So here's my idea: M*********ing Supah Holiday for Pastafarians.
The way I see it, you gotta make up a bunch of traditions so the whole thing looks legit. Otherwise it's not a sufficient excuse to miss work. Here's a list of random traditions:
1.) No cornbread, because Robert E. Lee ate cornbread at least once in his lifetime, and he was not a pirate. Not that I'm singling him out or anything.
2.) Capn' Blackbeard breaks into your house and leaves presents inside a giant decorated cannon for all the good little girls and boys. It's like Santa Claus only way cooler, and none of those faggy little elves are involved.
3.) You gotta have pageants for this kind of thing. Historically inaccurate recreations of Captain Blackbeard's final battle with Maynard and Hyde, where Blackbeard kills Maynard and sails off the edge of the Earth by mistake.
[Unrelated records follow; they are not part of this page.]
Relaxed surfaces of WNb2O3 (P4/mmm)

Miller indices refer to the conventional cell with roughly a = 4.2 Å, c = 4.2 Å. A slab's termination, or an adsorbate's site, needn't be the most stable one. Unless it was free, the lattice is the bulk crystal's, which may come from another functional.

A (001) slab (12 Nb, 18 O and 6 W atoms), relaxed in r2SCAN with the first 12 atoms held:
36
Lattice="4.1705 0 0 0 8.3474 0 0 0 25.2877" pbc="T T F"
O 0 0 11.593
Nb 2.085 0 11.593
Nb 0 2.087 11.593
O 0 4.174 11.593
Nb 2.085 4.174 11.593
Nb 0 6.261 11.593
O 2.085 0 13.695
O 0 2.087 13.695
W 2.085 2.087 13.695
O 2.085 4.174 13.695
O 0 6.261 13.695
W 2.085 6.261 13.695
O 0 0 6.836
O 0 4.174 6.836
Nb 2.085 0 7.426
Nb 0 2.087 7.428
Nb 2.085 4.174 7.426
Nb 0 6.261 7.428
W 2.085 2.087 9.273
W 2.085 6.261 9.273
O 2.085 0 9.521
O 0 2.087 9.523
O 2.085 4.174 9.521
O 0 6.261 9.523
O 0 0 15.726
O 0 4.174 15.726
Nb 2.085 0 15.875
Nb 0 2.087 15.875
Nb 2.085 4.174 15.875
Nb 0 6.261 15.875
W 2.085 2.087 17.762
W 2.085 6.261 17.762
O 2.085 0 17.901
O 0 2.087 17.903
O 2.085 4.174 17.901
O 0 6.261 17.903

A (100) slab (12 Nb, 18 O and 6 W atoms), relaxed in r2SCAN with the first 12 atoms held:
36
Lattice="5.9233 0 0 -0.0416 5.9232 0 0 0 25.2061" pbc="T T F"
Nb 2.962 0 11.56
O 1.47 1.481 11.56
O 4.432 1.481 11.56
Nb -0.021 2.962 11.56
O 1.45 4.442 11.56
O 4.411 4.442 11.56
O 0 0 13.646
W 1.47 1.481 13.646
Nb 4.432 1.481 13.646
O 2.941 2.962 13.646
Nb 1.45 4.442 13.646
W 4.411 4.442 13.646
O 1.47 1.481 7.445
O 4.432 1.481 7.394
O 1.45 4.442 7.394
O 4.411 4.442 7.445
Nb 2.962 0 7.541
Nb -0.021 2.962 7.541
W 1.47 1.481 9.439
Nb 4.432 1.481 9.422
Nb 1.45 4.442 9.422
W 4.411 4.442 9.439
O 0 0 9.536
O 2.941 2.962 9.536
O 1.47 1.481 15.703
O 4.411 4.442 15.703
Nb 2.962 0 15.819
O 4.432 1.481 15.781
Nb -0.021 2.962 15.819
O 1.45 4.442 15.781
W 1.47 1.481 17.763
Nb 4.432 1.481 17.824
Nb 1.45 4.442 17.824
W 4.411 4.442 17.763
O 0 0 17.961
O 2.941 2.962 17.961

A (210) slab (24 Nb, 36 O and 12 W atoms, net moment 2.9 μB), relaxed in r2SCAN with the first 36 atoms held:
72
Lattice="8.4062 0 0 0 9.3312 0 0 0 26.9049" pbc="T T F"
O 0 1.861 11.121
Nb 2.102 1.861 11.121
O 4.203 1.861 11.121
Nb 6.305 1.861 11.121
W 0 6.527 11.121
W 4.203 6.527 11.121
O 0 4.66 12.053
Nb 2.102 4.66 12.053
O 4.203 4.66 12.053
Nb 6.305 4.66 12.053
O 2.102 9.325 12.053
O 6.305 9.325 12.053
W 0 2.793 12.986
W 4.203 2.793 12.986
O 0 7.459 12.986
Nb 2.102 7.459 12.986
O 4.203 7.459 12.986
Nb 6.305 7.459 12.986
O 0 0.926 13.919
Nb 2.102 0.926 13.919
O 4.203 0.926 13.919
Nb 6.305 0.926 13.919
O 2.102 5.592 13.919
O 6.305 5.592 13.919
O 0 3.725 14.851
Nb 2.102 3.725 14.851
O 4.203 3.725 14.851
Nb 6.305 3.725 14.851
W 0 8.391 14.851
W 4.203 8.391 14.851
O 2.102 1.858 15.784
O 6.305 1.858 15.784
O 0 6.524 15.784
Nb 2.102 6.524 15.784
O 4.203 6.524 15.784
Nb 6.305 6.524 15.784
O 0 1.845 7.44
O 4.203 1.852 7.443
W 0 3.863 8.045
W 4.203 3.866 8.049
Nb 2.1 2.455 8.335
Nb 6.307 2.455 8.335
O 0 5.58 9.196
O 4.203 5.582 9.199
W 0 1.09 9.269
W 4.203 1.092 9.268
Nb 2.101 5.487 9.321
Nb 6.306 5.487 9.321
O 0 8.417 10.071
Nb 2.102 8.394 10.144
O 4.203 8.417 10.078
Nb 6.304 8.394 10.144
O 2.104 3.667 10.266
O 6.302 3.667 10.266
Nb 2.102 9.229 16.625
Nb 6.304 9.229 16.625
O 0 9.268 16.634
O 4.203 9.267 16.634
W 0 4.644 16.786
W 4.203 4.643 16.785
O 0 2.863 17.621
O 4.203 2.863 17.621
O 2.101 7.488 17.611
O 6.305 7.488 17.611
Nb 2.102 2.952 17.703
Nb 6.305 2.952 17.703
O 0 5.637 18.485
Nb 2.102 5.563 18.456
O 4.203 5.637 18.484
Nb 6.305 5.563 18.456
O 2.102 3.843 19.389
O 6.305 3.843 19.389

And then he is struck by lightning (sent by His Noodlyness) on the way down which proves he is a Highlander, which means Blackbeard must still be alive today to give out presents and such (unless someone cuts off his head, which is impossible because he's Blackbeard). It has little to do with changes in global climate, but it's not boring, and the true purpose of these pageant thingies are to keep people awake and give them a false sense of historicity. Although the creation story would be fun to re-enact, holidays should be about separate, unrelated events.
4.) Traditional gifts are rum, spices, and gold, but not limited to chum and bilge. Also pasta sauce.
5.) A massive spaghetti dinner for the entire family. This goes without saying.
6.) All must partake of the sacred herbs. Therefore, it is considered unholy to operate heavy machinery, ride a bike, or work in a productive manner. However philosophical discussion is encouraged, because oregano and thyme can do that for you. What, did you think I was talking about some other kind of special herb?